The IN instruction does run in a single cycle. The IN instruction blocks until the transfer register is full (meanwhile the shift register is filling with data).
Thank you, this helps to understand port read process!
XU316 does come in an 800MHz version also.
Actually, my bad, I'm using the EVK for this test and it's using the C32, therefore the 800MHz. I was using the MC-316 this morning which is 600MHz and was thinking the EVK was the same, my apologies! But yeah, this means I can push a bit further.
Remember the thread(core) speed is different to the processor speed. If you are using a 600MHz part and using 5 threads or less then the thread speed is 600/5 = 120MHz. If using more than 5 threads, the thread speed is 600/thread count so down to 75MHz with 8 threads.
The thread speed is the rate at which instructions will run.
I'm still running on a single thread. For proof of concept purposes (and to test limits), I'm just running this from the main function, without any parallel statements.
What are you using as the stimulus for your 1-bit port?
I'm using the xCORE clock, configured as below (clocking at 400MHz and not 300MHz as I have previously mentioned in one of my previous comments):
Code: Select all
clock_set_source_clk_xcore(samplerClk);
clock_set_divide(samplerClk, 1);
That should indeed allow me to get up to ~200MHz of sampling.

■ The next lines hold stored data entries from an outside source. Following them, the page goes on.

Ir -2.436 8.12 4.352
Ir -1.092 2.617 6.512
Ir 7.06 2.631 6.49
Ir 1.616 2.65 6.543
Ir 4.327 2.653 6.518
Ir -2.425 4.994 6.505
Ir 0.283 4.991 6.546
Ir 2.987 5.001 6.542
Ir 5.699 4.996 6.501
Ir -3.801 7.338 6.533
Ir -1.069 7.345 6.547
Ir 4.338 7.328 6.539
Ir -5.174 9.687 6.536
Ir -2.451 9.705 6.54
Ir 0.263 9.699 6.522
Ir 2.977 9.666 6.512
Ir 1.624 7.333 6.557
Ir 8.41 1.794 8.672
Ir 2.965 1.861 8.732
Ir 5.665 1.881 8.686
Ir -1.075 4.173 8.688
Ir 4.356 4.245 8.742
Ir 7.088 4.245 8.65
Ir -2.424 6.572 8.741
Ir -3.809 8.905 8.731
Ir 1.584 8.898 8.743
Ir 4.345 8.897 8.745
Ir 0.257 1.816 8.758
Ir 1.65 4.216 8.759
Ir 0.257 6.54 8.797
Ir 2.986 6.573 8.784
Ir 5.74 6.569 8.753
Ir -1.111 8.945 8.765
Ir -2.537 3.306 10.765
Ir 5.778 3.492 10.858
Ir 1.519 10.484 10.874
Ir 0.64 3.279 11.005
Ir -3.704 5.739 10.984
Ir -5.111 8.111 11.048
Ir -2.427 8.134 11.04
Ir -6.612 10.433 11.046
Ir -3.807 10.379 11.022
Ir -1.125 10.608 11.012
Ir -1.01 5.563 11.089
Ir 4.389 5.911 11.072
Ir 0.184 8.069 11.068
Ir 2.853 8.175 11.086
Ir 3.221 3.595 11.2
Ir 1.687 5.784 11.209
B -1.012 3.564 12.01
Ta 2.398 2.362 13.297
Ta 5.266 3.017 13.289
Ta -2.719 4.009 13.314
Ta -4.742 6.013 13.293
Ta -1.688 6.816 13.285
Ta 1.312 7.452 13.33
Ta -6.676 8.13 13.296
Ta -3.784 8.901 13.288
Ta -0.789 9.57 13.287
Ta 2.182 10.306 13.291
Ta -5.841 11.1 13.344
Ta 0.4 4.681 13.357
Ta 3.272 5.234 13.351
N -2.123 2.165 14.747
N -3.397 7.223 14.742
N -2.539 10.101 14.743
N 0.395 10.811 14.743
N 0.801 2.901 14.79
N 3.697 3.574 14.786
N -4.289 4.319 14.774
N -1.316 5.076 14.763
N 1.638 5.777 14.812
N 4.534 6.487 14.801
N -0.436 7.925 14.779
N 2.501 8.661 14.784
N -5.47 9.403 14.753
Ta 2.468 2.381 16.172
Ta 5.387 3.1 16.17
Ta -2.566 3.843 16.167
Ta 0.368 4.568 16.186
Ta 3.301 5.281 16.192
Ta -4.658 6.01 16.174
Ta -1.723 6.734 16.164
Ta 1.219 7.463 16.184
Ta -6.73 8.189 16.175
Ta -3.803 8.908 16.162
Ta -0.869 9.624 16.165
Ta 2.058 10.363 16.165
Ta -5.897 11.095 16.181
N 0.793 2.873 17.605
N 3.723 3.581 17.605
N -4.236 4.316 17.606
N -1.314 5.048 17.599
N 1.628 5.771 17.606
N -6.317 6.497 17.607
N -3.396 7.218 17.6
N -0.464 7.942 17.6
N 2.477 8.679 17.603
N -5.476 9.399 17.604
N -2.548 10.11 17.6
N 0.382 10.835 17.603
N -7.573 11.576 17.602
Ta 5.391 3.101 19.042
Ta -2.565 3.847 19.04
Ta 0.369 4.57 19.025
Ta 3.298 5.28 19.027
Ta -4.657 6.008 19.038
Ta -1.725 6.739 19.031
Ta 1.218 7.462 19.025
Ta -6.73 8.192 19.035
Ta -3.808 8.91 19.036
Ta -0.871 9.625 19.035
Ta -8.817 10.364 19.04
Ta -5.898 11.096 19.038
Ta -2.97 11.8 19.034

A periodic cell (BIr95N39Ta52), relaxed in r2SCAN with the first 42 atoms held:
187
Lattice="10.8748 0 0 -5.4374 9.4178 0 -5.4374 3.1393 24.319" pbc="T T T"
N 0.795 2.905 20.418
N 3.692 3.577 20.423
N -1.303 5.081 20.423
N 1.629 5.771 20.401
N -6.347 6.482 20.418
N -0.437 7.926 20.418
N 2.497 8.655 20.423
N -4.267 4.31 20.462
N -3.405 7.219 20.454
N -5.475 9.406 20.454
N -2.546 10.105 20.454
N 0.405 10.814 20.462
N -7.564 11.607 20.462
Ta 5.283 3.018 21.908
Ta -2.583 3.983 21.908
Ta 0.355 4.648 21.879
Ta 3.238 5.229 21.879
Ta -4.751 5.972 21.906
Ta -1.693 6.804 21.905
Ta 1.294 7.435 21.879
Ta -6.691 8.131 21.905
Ta -3.809 8.91 21.89
Ta -0.793 9.563 21.906
Ta -8.689 10.312 21.908
Ta -5.882 11.196 21.906
Ta -3.043 11.796 21.905
Ir 1.629 5.771 24.042
Ir 0.355 3.316 24.122
Ir 3.125 3.526 24.098
Ir -1.063 5.597 24.098
Ir -6.483 5.896 24.122
Ir -5.123 8.137 24.125
Ir 0.139 8.101 24.122
Ir -8.05 8.189 24.098
Ir -2.482 8.158 24.125
Ir -3.821 10.435 24.125
Ir -3.694 5.772 24.177
Ir -6.584 10.38 24.177
Ir -1.148 10.579 24.177
Ir -2.432 3.304 24.312
Ir -5.079 3.487 24.312
Ir -9.352 10.521 24.312
Ir 3.037 1.805 2.136
Ir 5.745 1.821 2.098
Ir 0.298 1.895 2.146
Ir 8.446 1.874 2.099
Ir -1.103 4.21 2.109
Ir 1.664 4.196 2.096
Ir 4.359 4.164 2.108
Ir 7.052 4.184 2.099
Ir -2.49 6.536 2.132
Ir 0.266 6.532 2.094
Ir 5.665 6.538 2.142
Ir 2.988 6.569 2.096
Ir -1.041 8.866 2.135
Ir 1.668 8.923 2.102
Ir 4.374 8.959 2.133
Ir -3.797 8.906 2.204
Ir 4.383 1.045 4.335
Ir -1.067 1.066 4.338
Ir 7.096 1.051 4.313
Ir -2.429 3.416 4.317
Ir 0.293 3.419 4.347
Ir 3.004 3.408 4.336
Ir 5.72 3.403 4.308
Ir -3.809 5.759 4.334
Ir -1.069 5.771 4.335
Ir 1.641 5.769 4.327
Ir 4.34 5.755 4.327
Ir 0.304 8.11 4.321
Ir 3.004 8.115 4.33
Ir 1.651 1.062 4.363
Ir -5.163 8.112 4.364
Ir -2.422 8.112 4.356
Ir 4.369 2.644 6.538
Ir 7.103 2.624 6.509
Ir -2.397 4.972 6.527
Ir 5.736 4.982 6.532
Ir -3.773 7.327 6.548
Ir 2.995 9.656 6.542
Ir -1.059 2.6 6.551
Ir 1.652 2.629 6.575
Ir 0.301 4.962 6.567
Ir 3.002 4.986 6.567
Ir -1.043 7.328 6.551
Ir 1.639 7.326 6.581
Ir 4.356 7.316 6.566
Ir -5.15 9.676 6.562
Ir -2.413 9.696 6.552
Ir 0.292 9.701 6.55
Ir 3.047 1.837 8.738
Ir 8.466 1.777 8.716
Ir 5.741 1.897 8.727
Ir -3.712 4.193 8.709
Ir 4.387 4.239 8.74
Ir -2.392 6.551 8.732
Ir -3.758 8.9 8.745
Ir 0.326 1.778 8.831
Ir -1.033 4.127 8.77
Ir 1.678 4.173 8.81
Ir 0.286 6.504 8.792
Ir 2.996 6.573 8.809
Ir 5.774 6.558 8.772
Ir -1.069 8.922 8.783
Ir 1.583 8.927 8.799
Ir 4.37 8.884 8.774
Ir -2.444 3.233 10.903
Ir 5.778 3.63 10.861
Ir -3.674 5.753 11.002
Ir 0.124 7.907 11.04
Ir -2.434 8.076 10.998
Ir -5.103 8.153 11.043
Ir -6.695 10.343 11.021
Ir 0.394 3.277 11.11
Ir 3.147 3.521 11.056
Ir -1.061 5.5 11.135
Ir 4.342 5.937 11.093
Ir 2.785 8.163 11.078
Ir -3.528 10.465 11.066
Ir 1.607 5.754 11.198
Ir 0.474 10.466 11.231
B 3.933 1.693 11.614
Ta 2.119 10.372 13.199
Ta -0.476 1.766 13.271
Ta 2.327 2.408 13.33
Ta 5.295 3.005 13.299
Ta -2.589 3.967 13.288
Ta 0.328 4.654 13.338
Ta 3.226 5.222 13.327
Ta -4.765 5.959 13.276
Ta -1.721 6.809 13.284
Ta 1.301 7.458 13.314
Ta 4.174 8.144 13.27
Ta -3.838 8.902 13.279
Ta -0.871 9.536 13.265
N -2.149 2.192 14.719
N -4.29 4.311 14.733
N -3.427 7.224 14.723
N 2.483 8.695 14.735
N -5.496 9.409 14.727
N -2.58 10.115 14.739
N 0.369 10.814 14.724
N 0.762 2.908 14.792
N 3.677 3.569 14.771
N -1.325 5.084 14.78
N 1.613 5.784 14.793
N 4.513 6.487 14.768
N -0.464 7.949 14.765
Ta -6.748 8.2 16.15
Ta -3.827 8.916 16.149
Ta 2.042 10.371 16.131
Ta 2.448 2.388 16.173
Ta 5.374 3.106 16.159
Ta -2.58 3.85 16.156
Ta 0.353 4.58 16.181
Ta 3.284 5.288 16.174
Ta -4.675 6.012 16.156
Ta -1.742 6.745 16.16
Ta 1.203 7.476 16.165
Ta -0.893 9.633 16.151
Ta -5.918 11.101 16.156
N 0.778 2.876 17.6
N 3.713 3.587 17.599
N -4.247 4.32 17.596
N -1.326 5.056 17.597
N 1.619 5.779 17.596
N -6.329 6.502 17.592
N -3.411 7.222 17.591
N -0.474 7.949 17.592
N 2.464 8.686 17.585
N -5.492 9.404 17.59
N -2.561 10.112 17.594
N 0.372 10.838 17.589
N -7.587 11.578 17.59
Ta 5.386 3.104 19.035
Ta -2.571 3.848 19.035
Ta 0.363 4.572 19.022
Ta 3.293 5.284 19.02
Ta -4.663 6.01 19.03
Ta -1.731 6.741 19.028
Ta 1.213 7.465 19.017
Ta -6.737 8.194 19.024
Ta -3.815 8.912 19.03
Ta -0.877 9.628 19.029
Ta 2.051 10.366 19.029
Ta -5.905 11.098 19.03
Ta -2.977 11.802 19.031

A periodic cell (Ir96N39Ta52), relaxed in r2SCAN with the first 42 atoms held:
187
Lattice="10.8748 0 0 -5.4374 9.4178 0 -5.4374 3.1393 24.319" pbc="T T T"
N 0.795 2.905 20.418
N 3.692 3.577 20.423
N -1.303 5.081 20.423
N 1.629 5.771 20.401
N -6.347 6.482 20.418
N -0.437 7.926 20.418
N 2.497 8.655 20.423
N -4.267 4.31 20.462
N -3.405 7.219 20.454
N -5.475 9.406 20.454
N -2.546 10.105 20.454
N 0.405 10.814 20.462
N -7.564 11.607 20.462
Ta 5.283 3.018 21.908
Ta -2.583 3.983 21.908
Ta 0.355 4.648 21.879
Ta 3.238 5.229 21.879
Ta -4.751 5.972 21.906
Ta -1.693 6.804 21.905
Ta 1.294 7.435 21.879
Ta -6.691 8.131 21.905
Ta -3.809 8.91 21.89
Ta -0.793 9.563 21.906
Ta -8.689 10.312 21.908
Ta -5.882 11.196 21.906
Ta -3.043 11.796 21.905
Ir 1.629 5.771 24.042
Ir 0.355 3.316 24.122
Ir 3.125 3.526 24.098
Ir -1.063 5.597 24.098
Ir -6.483 5.896 24.122
Ir -5.123 8.137 24.125
Ir 0.139 8.101 24.122
Ir -8.05 8.189 24.098
Ir -2.482 8.158 24.125
Ir -3.821 10.435 24.125
Ir -3.694 5.772 24.177
Ir -6.584 10.38 24.177
Ir -1.148 10.579 24.177
Ir -2.432 3.304 24.312
Ir -5.079 3.487 24.312
Ir -9.352 10.521 24.312
Ir 3.027 1.806 2.13
Ir 5.732 1.825 2.095
Ir 0.285 1.899 2.136
Ir 8.431 1.879 2.095
Ir -1.119 4.218 2.101
Ir 1.651 4.2 2.088
Ir 4.347 4.167 2.1
Ir 7.036 4.19 2.096
Ir -2.504 6.542 2.13
Ir 0.257 6.538 2.088
Ir 5.654 6.543 2.137
Ir 2.979 6.575 2.088
Ir -1.053 8.87 2.137
Ir 1.658 8.927 2.1
Ir 4.364 8.964 2.13
Ir -3.808 8.91 2.201
Ir 4.362 1.048 4.329
Ir -1.085 1.081 4.329
Ir 7.079 1.056 4.312
Ir -2.451 3.429 4.312
Ir 0.273 3.44 4.32
Ir 2.983 3.418 4.323
Ir 5.696 3.408 4.312
Ir -3.828 5.764 4.329
Ir -1.086 5.775 4.322
Ir 1.629 5.77 4.307
Ir 4.326 5.762 4.32
Ir 0.288 8.11 4.321
Ir 2.99 8.12 4.323
Ir 1.63 1.075 4.356
Ir -5.179 8.12 4.356
Ir -2.44 8.118 4.356
Ir -1.092 2.627 6.53
Ir 4.328 2.65 6.526
Ir 7.067 2.631 6.506
Ir -2.424 4.994 6.526
Ir 5.713 4.987 6.529
Ir -3.798 7.338 6.547
Ir -5.176 9.688 6.547
Ir -2.452 9.706 6.547
Ir 0.265 9.699 6.528
Ir 2.982 9.669 6.526
Ir 1.614 2.648 6.552
Ir 0.278 4.989 6.562
Ir 2.981 4.993 6.561
Ir -1.07 7.345 6.552
Ir 1.626 7.331 6.562
Ir 4.341 7.32 6.551
Ir 8.412 1.797 8.698
Ir 2.958 1.861 8.745
Ir 5.67 1.883 8.698
Ir 4.361 4.242 8.75
Ir 7.115 4.214 8.698
Ir -2.423 6.575 8.745
Ir -3.809 8.91 8.749
Ir 1.586 8.901 8.749
Ir 4.351 8.877 8.745
Ir 0.25 1.807 8.768
Ir -1.062 4.169 8.75
Ir 1.641 4.197 8.794
Ir 0.261 6.547 8.794
Ir 2.985 6.567 8.794
Ir 5.751 6.558 8.768
Ir -1.115 8.948 8.769
Ir -2.418 3.32 10.877
Ir 5.773 3.491 10.876
Ir 1.53 10.498 10.876
Ir -3.69 5.739 11.009
Ir -6.613 10.392 11.008
Ir -1.123 10.596 11.007
Ir 0.34 3.355 11.062
Ir 3.083 3.529 11.086
Ir -1.041 5.631 11.087
Ir 4.366 5.863 11.062
Ir -5.131 8.102 11.058
Ir 0.181 8.095 11.064
Ir -2.447 8.167 11.057
Ir 2.843 8.151 11.086
Ir -3.847 10.461 11.058
Ir 1.629 5.77 11.188
Ta -0.449 1.771 13.287
Ta 2.399 2.372 13.292
Ta 5.291 3.021 13.286
Ta -2.584 3.977 13.285
Ta 0.346 4.649 13.326
Ta 3.242 5.222 13.326
Ta -4.743 5.975 13.287
Ta -1.699 6.806 13.292
Ta 1.298 7.443 13.326
Ta 4.188 8.138 13.291
Ta -3.808 8.911 13.284
Ta -0.797 9.572 13.288
Ta 2.181 10.318 13.285
N -2.122 2.185 14.737
N -4.265 4.317 14.737
N -3.406 7.221 14.735
N -5.474 9.406 14.735
N -2.547 10.104 14.735
N 0.398 10.812 14.738
N 0.795 2.902 14.778
N 3.695 3.576 14.775
N -1.306 5.079 14.775
N 1.629 5.771 14.797
N 4.529 6.483 14.778
N -0.439 7.928 14.779
N 2.496 8.659 14.776
Ta 2.468 2.383 16.165
Ta 5.392 3.103 16.16
Ta -2.564 3.847 16.16
Ta 0.37 4.569 16.178
Ta 3.299 5.282 16.178
Ta -4.658 6.008 16.162
Ta -1.725 6.739 16.165
Ta 1.217 7.462 16.178
Ta -6.731 8.192 16.165
Ta -3.809 8.91 16.155
Ta -0.871 9.626 16.163
Ta 2.058 10.364 16.16
Ta -5.897 11.097 16.162
N 0.793 2.872 17.598
N 3.724 3.582 17.599
N -4.236 4.317 17.598
N -1.314 5.051 17.599
N 1.629 5.771 17.6
N -6.318 6.497 17.598
N -3.399 7.219 17.596
N -0.464 7.944 17.598
N 2.476 8.679 17.599
N -5.479 9.401 17.596
N -2.549 10.111 17.596
N 0.382 10.837 17.598
N -7.573 11.576 17.598
Ta 5.391 3.103 19.037
Ta -2.564 3.847 19.037
Ta 0.369 4.57 19.022
Ta 3.298 5.281 19.022
Ta -4.658 6.008 19.033
Ta -1.726 6.739 19.03
Ta 1.218 7.462 19.022
Ta -6.731 8.192 19.03
Ta -3.809 8.91 19.033
Ta -0.871 9.626 19.033
Ta -8.816 10.364 19.037
Ta -5.898 11.097 19.033
Ta -2.97 11.8 19.03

Now, a few improvements based on your suggestion on the previous comment: Adding the '#pragma unroll' has indeed helped to improve the sampling rate to which I can sample the signal. I currently can successfully sample a signal up to ~50MHz without losing bits between port ins. I need to test at slightly higher frequencies, but if I go straight up to 100MHz, then I see data bits falling behind.
I would check the disassembly with xobjdump -D <your_binary.xe> and see what your loop looks like. Sometimes the compiler can add in array bounds checking which would compromise the timing.
Thanks for the suggestion. I'll look into this more in detail throughout the afternoon, but from the first look, the copy operation itself is taking indeed 1 cycle, but the port_in is taking 6 clock cycles and then some padding happening?:
Code: Select all
<port_in>:
0x0008039c: ff 17: nop (0r)
0x0008039e: 80 7f: dualentsp (u6) 0x0
0x000803a0: c0 b6: in (2r) r0, res[r0]
0x000803a2: ff 17: nop (0r)
0x000803a4: ff 17: nop (0r)
0x000803a6: c0 77: retsp (u6) 0x0
The 6 cycles would currently explain why I can sample a signal of 50MHz but not of 100MHz. 6cycles @ 800MHz clock means that the maximum sample rate would be 133.3(3)MHz
I'll proceed with the debugging and once again (and can't thank you enough), thank you Joe!